The issue of membership has been a contentious one between reformers and conservatives: if the leader is to be held accountable to the people through the Assembly of Experts -- as reformers claim is intended by the constitution -- then the experts must include laymen and politicians in order to see if the leader is performing his secular duties adequately.
This partial exercise of the current assembly's formal duties was evident in remarks by a new assembly member from Lorestan in southwestern Iran. Mohammad Taqi Shahrokhi told ILNA on February 17 that members of the Assembly of Experts are not yet permitted to supervise the work of bodies working directly under the leader's authority, "though there are people inclined to supervise this sector." He was perhaps referring to bodies like state television and radio, or several immense financial and charitable foundations thought to answer to the supreme leader rather than parliament.
Supervising the leader might imply supervising the work of bodies under his authority, but that is not the interpretation current members have of the scope of their power and the supreme leader's authority. Shahrokhi said the body would have to vote for powers to supervise such agencies.
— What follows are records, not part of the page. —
Properties predicted by machine learning for possibly hypothetical materials

ML-r²SCAN+rVV10 run on Li (110) on CrB-structured TaB (111) (remark: this method failed a lab check) finished: interfacial cleavage energy = 2.30 J m⁻²
ML-r²SCAN+rVV10 run on Co(0001) on KTaO3(110) (cubic perovskite structure) (remark: this method failed a lab check) finished: interfacial cleavage energy = 1.15 J m⁻²
ML-r²SCAN+rVV10 run on Ru (0001) on molybdenum disilicide-structured MoSi₂ (110) (remark: this method failed a lab check) finished: interfacial cleavage energy = 5.06 J m⁻²
ML-r²SCAN+rVV10 run on Ir (111) on ilmenite-structured MgTiO₃ (0001) (remark: this method failed a lab check) finished: interfacial cleavage energy = 0.83 J m⁻²
ML-r²SCAN+rVV10 run on Ag(001) on LiTaO3(11−20) (lithium niobate structure) (remark: this method failed a lab check) finished: interfacial cleavage energy = 0.73 J m⁻²
ML-r²SCAN+rVV10 run on Sn(100) on Y2Si2O7(111) (thortveitite structure) (remark: this method failed a lab check) finished: interfacial cleavage energy = 0.49 J m⁻²
ML-r²SCAN+rVV10 run on Ni (111) on C-terminated ζ-Fe2N-structured W₂C (110) (remark: this method failed a lab check) finished: interfacial cleavage energy = 3.71 J m⁻²
ML-r²SCAN+rVV10 run on Pt (001) on Al-terminated 211 MAX-structured Ti₂AlN (0001) (remark: this method failed a lab check) finished: interfacial cleavage energy = 5.35 J m⁻²
ML-r²SCAN+rVV10 run on Cr (110) on rock salt-structured HfC (110) (remark: this method failed a lab check) finished: interfacial cleavage energy = 4.64 J m⁻²
ML-r²SCAN+rVV10 run on Au (001) on rock salt-structured KCl (001) (remark: this method failed a lab check) finished: interfacial cleavage energy = 0.41 J m⁻²
ML-r²SCAN+rVV10 run on Ba (110) on bismite-structured Bi₂O₃ (−101) (remark: this method failed a lab check) finished: interfacial cleavage energy = 2.01 J m⁻²
ML-r²SCAN+rVV10 run on Pt₃Sn (111) on fluorite-structured CaF₂ (110) (remark: this method failed a lab check) finished: interfacial cleavage energy = 0.57 J m⁻²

Surrogate-model predictions for possibly hypothetical materials

[ML-HSE06 on a learned potential's paths] VInCu₂S₄ in Ama2, no. 40, sulfur interstitial migration, path: the easiest: migration barrier = 0.70 eV
[ML-r²SCAN] amorphous 44.5B₂O₃-31.9ZrO₂-16K₂O-7.6Al₂O₃ (mol%) (remark: a learned potential made the glass): static k value = 7.38
[ML-r²SCAN] NiCoScP₂ in I4̄m2, no. 119: shear modulus = 98 GPa
[ML-r2SCAN+rVV10 with HSE06 band edges] rhombohedral RbLaS₂(101̄4)/orthorhombic GeSe(001) interface: barrier height for holes going from the film to the substrate = -1.43 eV
[ML-r²SCAN] Sr8Yb3Nb3VInO24 in P-1, at 300 K: lattice thermal conductivity κ_pure of isotopically pure material = 1.95 W m⁻¹ K⁻¹
[ML-r2SCAN with HSE06 band edges] Ge(SO3)2 in P21/c, Sb on Ge's site (remark: further charges may be stable): (1+/0) charge transition level above the VBM = 2.75 eV
[ML-r²SCAN] Pd₆CrZr₅Se₁₀ in I4̄m2, no. 119: shear modulus = 25.4 GPa
[ML-r²SCAN] RuO₂/SiGe(001) metal-semiconductor junction: interfacial energy σ = -3.71 J m-2
[ML-r²SCAN] crystalline MgNb on amorphous SiO2 (remark: a learned potential made the glass; this method failed a lab check): effective work function of the metal on the dielectric = 3.41 eV
[ML-GGA-PBEsol] Ru2AsP in P21/m: ρ(300 K) = 52 μΩ cm
[ML-r²SCAN] FeMoAs₂ in Pnma, no. 62, (102) facet: hydrogen adsorption energy calculated with the r²SCAN functional = -0.44 eV
[an ML model of a learned potential] a-Si₈As₁₁Te₄₁Se₄₀: density = 4.65 g/cc
[ML-r²SCAN] Sc₃CrTePd₁₅ in P3̄m1, no. 164: formation energy per atom = -0.58 eV/atom
[ML-r2SCAN, quasi-harmonic to first order] Cr₂Ca₃O₈ in C2/c, no. 15: average linear CTE at 300 K (r2SCAN) = 11.0 ppm/°C
[ML-r²SCAN] BiRbO₂ in R3̄m, no. 166, temperature: 300: directionally averaged lattice thermal conductivity κl at 300 K for a monoisotopic composition (Peierls–Boltzmann equation, r2SCAN) = 2.79 W m⁻¹ K⁻¹
[ML-r2SCAN+rVV10] amorphous Fe68La25B7 oxide (remark: a learned potential made the glass): density = 5.44 g/cc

| crystal | symmetry | theory | predicted VBM–CBM gap [eV] |
|---|---|---|---|
| MnBi2MgTi2O9 | P1, No. 1 | ML-HSEsol | 2.99 |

crystal  symmetry  theory  direct absorption at 589 nm [per μm]
Rb₃NbSe₄  #62  ML-r2SCAN+rVV10 shifted to the HSE06 gap  0.0
Ac(CN₂)Cl  #11  ML-r2SCAN shifted to the HSE06 gap  0.0
Tl₂PuCl₆  #162  ML-r2SCAN+rVV10 shifted to the HSE06 gap  0.4
Ti₇Hg₂WO₁₉  #148  ML-r2SCAN shifted to the HSE06 gap  0.0
Rb2NaTlI4  P2/m  ML-r2SCAN+rVV10 shifted to the HSE06 gap  0.0
TlMnBr3  P21/m  ML-r2SCAN+rVV10 shifted to the HSE06 gap  0.0
Nb2Ir2GaBi  I-42d  ML-r2SCAN shifted to the HSE06 gap  20.0
BaNa₂(CO₃)₂  #147  ML-r2SCAN+rVV10 shifted to the HSE06 gap  0.0
KYO2  R-3m  ML-r2SCAN+U shifted to the HSE06 gap  0.0
Cs2Al2O(AsO4)2  P-1  ML-r2SCAN shifted to the HSE06 gap  0.0
C₁₂H₁₆ReN₆O₂S₂  #2  ML-r2SCAN+rVV10 shifted to the HSE06 gap  0.0
P₃S₃F₃  #14  ML-r2SCAN+rVV10 shifted to the HSE06 gap  0.0
Ca₂BeGe₂O₇  #113  ML-r2SCAN shifted to the HSE06 gap  0.0
AgZn₂GaSe₂S₂  #8  ML-r2SCAN+rVV10 shifted to the HSE06 gap  3.1
CeMgTeO₆  #5  ML-r2SCAN shifted to the HSE06 gap+SOC  0.0
Au₂S₅  #9  ML-r2SCAN+rVV10 shifted to the HSE06 gap  6.3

Last December's elections are thought to have consolidated the position of veteran clerics and establishment figures -- like Expediency Council Chairman Hashemi-Rafsanjani -- against a current of political radicalism associated with Ayatollah Mesbah-Yazdi, considered an ideological mentor of President Mahmud Ahmadinejad.
Choosing A Successor
With a little more than 1.5 million votes, Rafsanjani received the most votes in Tehran, followed by the body's ailing president, Ayatollah Meshkini, while Mesbah-Yazdi came in sixth, with a little more than half of Rafsanjani's votes.
This balance of power -- if it is real, because the assembly usually works in private -- may prove important in shaping coming decisions, especially over one issued on February 17.
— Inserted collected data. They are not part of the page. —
Machine-learning estimates for materials that may not exist

amorphous Al56Mg35B9 oxynitride with 50% N | ML-r²SCAN with HSE06's shift (remark: a learned potential made the glass; this method failed a lab check) | estimated Tauc gap 3.9 eV
melt-quenched amorphous Sn-P-Zn-O (cation ratio Sn:P:Zn = 42:32:26) | ML-r²SCAN with HSE06's shift (remark: a learned potential made the glass; this method failed a lab check) | estimated Tauc gap 3.4 eV
amorphous Ta70Nb19Bi11 oxide | ML-r²SCAN with HSE06's shift (remark: a learned potential made the glass; this method failed a lab check) | estimated Tauc gap 4.3 eV
amorphous As26Ga9Sb14Ge51 | ML-r²SCAN with HSE06's shift (remark: a learned potential made the glass; this method failed a lab check) | estimated Tauc gap 0.4 eV
melt-quenched amorphous Te-S-Sb (27 at.% S and 20 at.% Sb, balance Te) | ML-r²SCAN with HSE06's shift (remark: a learned potential made the glass; this method failed a lab check) | estimated Tauc gap 0.7 eV
amorphous As14Bi54Se32 | ML-r²SCAN with HSE06's shift (remark: a learned potential made the glass; this method failed a lab check) | estimated Tauc gap 0.8 eV
melt-quenched amorphous Sb-Se-Te-Ge (40 at.% Se, 10 at.% Te and 8 at.% Ge, balance Sb) | ML-r²SCAN with HSE06's shift (remark: a learned potential made the glass; this method failed a lab check) | estimated Tauc gap 0.8 eV
melt-quenched amorphous Si-B-Ba-O (cation ratio Si:B:Ba = 71:20:9) | ML-r²SCAN with HSE06's shift (remark: a learned potential made the glass; this method failed a lab check) | estimated Tauc gap 7.0 eV
melt-quenched amorphous Hf30La6.3Si3.2O29.6N30.8 | ML-r²SCAN with HSE06's shift (remark: a learned potential made the glass; this method failed a lab check) | estimated Tauc gap 3.3 eV
amorphous Ta75Ge15Ti10 oxide | ML-r²SCAN with HSE06's shift (remark: a learned potential made the glass; this method failed a lab check) | estimated Tauc gap 4.6 eV
melt-quenched amorphous Si-Ti-B-O (cation ratio Si:Ti:B = 49:31:20) | ML-r²SCAN with HSE06's shift (remark: a learned potential made the glass; this method failed a lab check) | estimated Tauc gap 4.7 eV
melt-quenched amorphous Al-Ti-Ta-O (cation ratio Al:Ti:Ta = 62:33:5) | ML-r²SCAN with HSE06's shift (remark: a learned potential made the glass; this method failed a lab check) | estimated Tauc gap 4.3 eV
melt-quenched amorphous B19.8Si19O48.4N12.9 | ML-r²SCAN with HSE06's shift (remark: a learned potential made the glass; this method failed a lab check) | estimated Tauc gap 5.6 eV
amorphous Ir53Si47 oxide | ML-r²SCAN with HSE06's shift (remark: a learned potential made the glass; this method failed a lab check) | estimated Tauc gap 4.1 eV
amorphous La37Hf37Sr13Ta13 oxide | ML-r²SCAN with HSE06's shift (remark: a learned potential made the glass; this method failed a lab check) | estimated Tauc gap 5.2 eV
melt-quenched amorphous Ba-Hf-Zr-O (cation ratio Ba:Hf:Zr = 47:27:26) | ML-r²SCAN with HSE06's shift (remark: a learned potential made the glass; this method failed a lab check) | estimated Tauc gap 5.2 eV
Crystal & Space group & System & Functional & Ionization energy [eV] \\
\hline
La$_7$Nb$_3$W$_4$O$_{30}$ & #2 & (001) surface plane & ML-DFT (r2SCAN) & 7.2 \\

Estimates, from a fitted model

# ML-estimated polycrystalline Young's modulus [gigapascals]; ML-estimated thermal conductivity [W/(m K)]; ML-estimated Debye temperature [kelvin]; ML-estimated mean atomic volume [Å³]
GaNbPt = 194 8.6 311 17.6
CsCuPTe3 = 24.3 0.79 137 34
Zr6Sn2Pt = 155 11.0 295 22
Ba0.5Eu0.5Ni12B6 = 232 19.5 465 10.6
AlGaCl = 43.6 13.6 260 22
Hf0.55Zr0.45B2 = 537 115 788 10.0
Cr0.17Ru0.83 = 424 43.3 517 13.5
LaSi6 = 123 5.5 456 20
LaCr0.98Ge3V0.02 = 124 3.19 255 19.1
Ba6Ru3Br2O12 = 72 2.14 259 19.0
Ti3Si2Ge = 237 10.9 589 15.2
Be0.2Cd0.8 = 63 59 209 18.9
Ti0.2W0.8C = 572 42.3 648 10.4
Ta0.22Ti0.54Nb0.2328Ru0.0072C [Fm-3m, No. 225] = 505 25.8 749 10.7
Ce0.8La0.2B6 = 288 42.4 688 10.2
Sm0.01Mg2.99Bi0.88Sb1.12 = 38.1 1.21 197 27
Values estimated by a neural network for real and hypothetical materials (not calculations)

| compound | method | remark | W_sep [J m⁻²] |
|---|---|---|---|
| CaIn2P2(0001) covered by InTaO4(11-1) | ML-r²SCAN+rVV10 | this method failed a lab check | 1.30 |
| tetragonal BaTiO3(100) covered by BaMg2Sb2(10-11) | ML-r²SCAN+rVV10 | this method failed a lab check | 1.15 |
| CaTe(100) covered by OsSi(100) | ML-r²SCAN+rVV10 | this method failed a lab check | 1.41 |
| TiSi2(010) (Fddd) covered by NbAs2(001) | ML-r²SCAN+rVV10 | this method failed a lab check | 2.95 |
| MgSiAs2(001) covered by SiO2(110) (I-42d) | ML-r²SCAN+rVV10 | this method failed a lab check | 1.89 |
| Fm-3m PtIn2(111) on P21/m HfSe3(001) | ML-r²SCAN+rVV10 | this method failed a lab check | 0.68 |
| Cmcm Y3Ge4(001) on I4/m Hf5Te4(110) | ML-r²SCAN+rVV10 | this method failed a lab check | 1.28 |
| I41/amd Sn(110) on Fddd InOF(100) | ML-r²SCAN+rVV10 | this method failed a lab check | 1.05 |
| TiO2(100) (P42/mnm) covered by Nb3Sn(100) | ML-r²SCAN+rVV10 | this method failed a lab check | 2.10 |
| Fd-3m YNi2(100) on I4mm Pb2ZrTiO6(110) [perovskite (100)] | ML-r²SCAN+rVV10 | this method failed a lab check | 2.89 |
| Cu(110) covered by MoSi2(001), fit 2 | ML-r²SCAN+rVV10 | this method failed a lab check | 3.29 |
| BiInO3(010) covered by Pb2ZrTiO6(110) [perovskite (100)] | ML-r²SCAN+rVV10 | this method failed a lab check | 1.62 |
| trigonal SiO2(10-11) covered by YCuS2(100), fit 3 | ML-r²SCAN+rVV10 | this method failed a lab check | 1.85 |
| MoSe2(0001) covered by LaCuO2(11-20) | ML-r²SCAN+rVV10 | this method failed a lab check | 0.42 |
| MgO2H2(0001) covered by cubic C(111) | ML-r²SCAN+rVV10 | this method failed a lab check | 0.37 |
| I4/mmm In(101) on P63/mmc Ru(0001) | ML-r²SCAN+rVV10 | this method failed a lab check | 2.97 |
| P42/ncm AuBr(001) on P63/mmc K3P(0001) | ML-r²SCAN+rVV10 | this method failed a lab check | 0.52 |
| Pm-3m YbPd(111) on I-42d CaGeN2(100) | ML-r²SCAN+rVV10 | this method failed a lab check | 2.66 |
| MgSb2O6(100) covered by Sn(110) | ML-r²SCAN+rVV10 | this method failed a lab check | 1.43 |
| RbI(110) covered by Co2MnSi(110) | ML-r²SCAN+rVV10 | this method failed a lab check | 0.51 |
| ZnO(10-10) covered by NbAs2(20-1) | ML-r²SCAN+rVV10 | this method failed a lab check | 1.17 |
| Cu3VS4(110) covered by Cu2ZnGeS4(001) | ML-r²SCAN+rVV10 | this method failed a lab check | 0.99 |
| SnTe(110) covered by Ti5Al2C3(0001) | ML-r²SCAN+rVV10 | this method failed a lab check | 2.72 |
| FePt(100) covered by MgO2H2(0001) | ML-r²SCAN+rVV10 | this method failed a lab check | 0.87 |
| Sr2Ru3O10(110) covered by GeS(001) | ML-r²SCAN+rVV10 | this method failed a lab check | 1.37 |
| Pnma SrHfO3(001) on C2/m Ga2O3(100) | ML-r²SCAN+rVV10 | this method failed a lab check | 1.37 |
| Fm-3m TiC(100) on P-421c Pd4Se(001) | ML-r²SCAN+rVV10 | this method failed a lab check | 3.04 |
| TmN(100) covered by Li(100) | ML-r²SCAN+rVV10 | this method failed a lab check | 1.11 |
| AlN(10-10) covered by BiNbO4(010), fit 4 | ML-r²SCAN+rVV10 | this method failed a lab check | 1.80 |
| R-3m B6O(01-12) on P21/c HfO2(11-1) | ML-r²SCAN+rVV10 | this method failed a lab check | 2.72 |
| P4/mmm FePt(101) on I41/a NbO2(100) | ML-r²SCAN+rVV10 | this method failed a lab check | 1.67 |
| MgAg(110) covered by Cs2TeBr6(100) | ML-r²SCAN+rVV10 | this method failed a lab check | 0.37 |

{"formula": "SiO2/HfO2 (amorphous, oxide dipole layer with P/La = 50/50)", "xc": "ML-r2SCAN", "remark": "a learned potential made the glass; this method failed a lab check; the HfO2 is largely crystalline", "threshold shift [V]": -0.494}
{"formula": "Tutton's salt K2Zn(SO4)2·6H2O", "xc": "ML-r2SCAN", "mean electron mass [m_e]": 0.54}
{"formula": "Sc3Ta8N5 (scandium tantalum nitride)", "sg": "Fm-3m", "case": "N vacancy hopping, path: the easiest", "xc": "ML-r²SCAN on a learned potential's paths", "migration barrier [eV]": 3.29}
{"formula": "Ba2IrAgN (barium iridium silver nitride)", "sg": "P4/mmm", "case": "(100) slab", "xc": "an ML model of the study of adsorption in HSE06+D4 (starting from r²SCAN's structures)", "adsorption energy of O by HSE06+D4 [eV]": -0.99}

A fitted model's guesses for possibly hypothetical materials (not simulated directly).

* melt-quenched amorphous Zn$_{25}$As$_{43}$Se$_{32}$: ML-r2SCAN+rVV10 (remark: a learned potential made the glass) per-atom formation energy -0.3 eV per atom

Mokhtar Mohammad Ali Aminian, an assembly member from Gilan in northern Iran, told ILNA that day that "choosing a successor for the leader is an issue that may be discussed from this session onward." He said the assembly will consider the matter this way: if there are two candidates for the leadership, both learned in theology, which would be the better choice, the more pious candidate or the one with a better grasp of statesmanship?
The issue of succession to the leadership may be topical at a time of pressures on Iran over foreign policy and its controversial nuclear program. Also, perhaps after recent speculation -- though publicly dismissed -- about the poor state of Ayatollah Khamenei's health.
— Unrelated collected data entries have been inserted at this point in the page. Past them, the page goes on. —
cubic AlCu4Zn (space group #216) was studied in ML-r2SCAN, where its bulk elastic modulus equals 139 GPa. monoclinic Al2Zn2InAsSe5 (space group #4) was studied in ML-HSEsol (remark: without LO-TO splitting), where its highest Γ-point phonon frequency equals 395 1/cm. Within ML-r2SCAN, rhombohedral CaPb(BO3)2 (space group #148) is found to have a hole eff. mass of 2.96 m0. the (103) tetragonal Ba2NiO4 surface (space group #139) was studied in ML-r2SCAN, where its E_vac − E_F equals 4.42 eV. a Ti9Se2(010)/CuBS2(101) junction was studied in ML-r2SCAN+rVV10 (remark: this method failed a lab check), where its interfacial work of separation equals 1.93 J m⁻². Pnma CaH2(100) on P63/m Si3N4(0001), fit 2 was studied in ML-r2SCAN+rVV10 (remark: this method failed a lab check), where its interfacial work of separation equals 2.70 J m⁻². Within ML-r2SCAN, from the Fermi surface, monoclinic Ti2N2F (space group #12) is found to have a directionally averaged Drude plasma energy of 3.33 eV. Within ML-r2SCAN+rVV10, Pt(001) on Ta-ended TaN(10−12) (tungsten carbide structure) (remark: this method failed a lab check) is found to have an interfacial work of separation of 5.50 J m⁻².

1. YScRh2 [No. 123]: ML-DFT (r2SCAN) plasmonic quality −ε1/ε2 at 633 nm 0.48
2. Ba2AuIn3Si4 [No. 115]: ML-DFT (r2SCAN) plasmonic quality −ε1/ε2 at 633 nm 0.00
3. ordered SrNi2Si0.5Ge1.5 [No. 115]: ML-DFT (r2SCAN) plasmonic quality −ε1/ε2 at 633 nm 0.66
4. Mg4Ir3Ge [No. 123]: ML-DFT (r2SCAN) plasmonic quality −ε1/ε2 at 633 nm 0.75
5. Au4GaSn5 [Immm]: ML-DFT (r2SCAN) plasmonic quality −ε1/ε2 at 633 nm 0.89
6. Sr2NiPdAu4 [No. 38]: ML-DFT (r2SCAN) plasmonic quality −ε1/ε2 at 633 nm 0.20
7. SrZnSnAu2 [No. 10]: ML-DFT (r2SCAN) plasmonic quality −ε1/ε2 at 633 nm 0.48
8. Te3Mg4Ag [No. 123]: ML-DFT (r2SCAN) plasmonic quality −ε1/ε2 at 633 nm 0.01
9. ScY5In2 [No. 55]: ML-DFT (r2SCAN) plasmonic quality −ε1/ε2 at 633 nm 0.42
10. Mg2Ag5Sb2 [No. 123]: ML-DFT (r2SCAN) plasmonic quality −ε1/ε2 at 633 nm 0.24
11. La9CuIn2 [No. 123]: ML-DFT (r2SCAN) plasmonic quality −ε1/ε2 at 633 nm 0.58
12. Sc3Mg3In2 [Pmmm]: ML-DFT (r2SCAN) plasmonic quality −ε1/ε2 at 633 nm 0.20
13. Ba2CdGe3 [No. 69]: ML-DFT (r2SCAN) plasmonic quality −ε1/ε2 at 633 nm 0.00
14. Sc4AgAu5 [No. 123]: ML-DFT (r2SCAN) plasmonic quality −ε1/ε2 at 633 nm 0.46
15. ordered Ta0.5Nb0.5Mo [No. 225]: ML-DFT (r2SCAN) plasmonic quality −ε1/ε2 at 633 nm 0.17
16. MnMo8 [No. 139]: ML-DFT (r2SCAN) plasmonic quality −ε1/ε2 at 633 nm 0.05
17. ordered Hf3AlZn2Mo0.5W0.5 [No. 227]: ML-DFT (r2SCAN) plasmonic quality −ε1/ε2 at 633 nm 0.02
18. Sc2TiZn6 [No. 191]: ML-DFT (r2SCAN) plasmonic quality −ε1/ε2 at 633 nm 0.29
19. NiAuSn2 [No. 59]: ML-DFT (r2SCAN) plasmonic quality −ε1/ε2 at 633 nm 0.37
20. Y6HfNp2Si18 [No. 4]: ML-DFT (r2SCAN) plasmonic quality −ε1/ε2 at 633 nm 0.03
21. MnRh5Li2 [Fddd]: ML-DFT (r2SCAN) plasmonic quality −ε1/ε2 at 633 nm 0.60
22. Y4Sb8As2P3S7 [P-62m]: ML-DFT (r2SCAN) plasmonic quality −ε1/ε2 at 633 nm 0.01
23. LaNiRhAg2 [No. 129]: ML-DFT (r2SCAN) plasmonic quality −ε1/ε2 at 633 nm 0.20
24. ZrNb2CoB8 [No. 191]: ML-DFT (r2SCAN) plasmonic quality −ε1/ε2 at 633 nm 0.11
Estimates, from a fitted model

# ML-estimated bandgap [electron-volts]
K2TiTe3O10 = 3.2
MnH2S2 = 3.3
NaB3P2O10 = 7.9
Sr0.75Ca0.25TiO3 = 3.3
LuYbO3 = 4.4
RuFe(BiO3)2 = 1.4
AgNdO2 = 3.4
NaP2F12 = 10.6
DySbPd = 0.20
SiAg2SO6 = 4.0
SiNiAg2O4 = 2.5
AlAs5In4 = 0.8
NaAsPbSe4 = 1.5
AuF2 (gold difluoride) = 2.2
RbPrS1.99Se0.01 = 3.5
C2/m Sb0.95Fe0.05S2 = 1.4
tetragonal Rb2TiAu2S4 (P42/mcm) = 2.2
P-3m1 Na3Pr0.98La0.02Sb2 = 0.74
SrSi5.7Ge0.3N8 = 3.7
KEuBr3 = 3.0
Cd0.94Al0.06O = 2.7
TeCl2 (tellurium dichloride) = 2.3
Cs2SnI5.4Br0.6 = 1.2
CdBiIO2 = 2.6
cubic (NO4)2IrCl6 (Fm-3m) = 2.3
Cu(Bi19O29)2 = 2.6
Na6CoPd3Cl14 = 1.8
La3AgTe5 = 1.1
TiNiMo0.0196W0.0084O3 = 2.5
Ba3As2.6P0.4ClO10 = 5.0
NaSr2Cu3S5 = 0.80
K1.6Na0.4Zn3Se4 = 2.8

If the next supreme leader is elected -- or "found" as some members believe -- in this assembly, then it is very important who will be searching and selecting.
A provisional presiding board was also chosen today, with the two oldest members serving as president and vice president and the two youngest members as presidium secretaries. Members must then vote by secret balloting for a presidium, with winners elected by a relative majority, ISNA added.
The assembly is obliged to meet for two days, at least twice a year.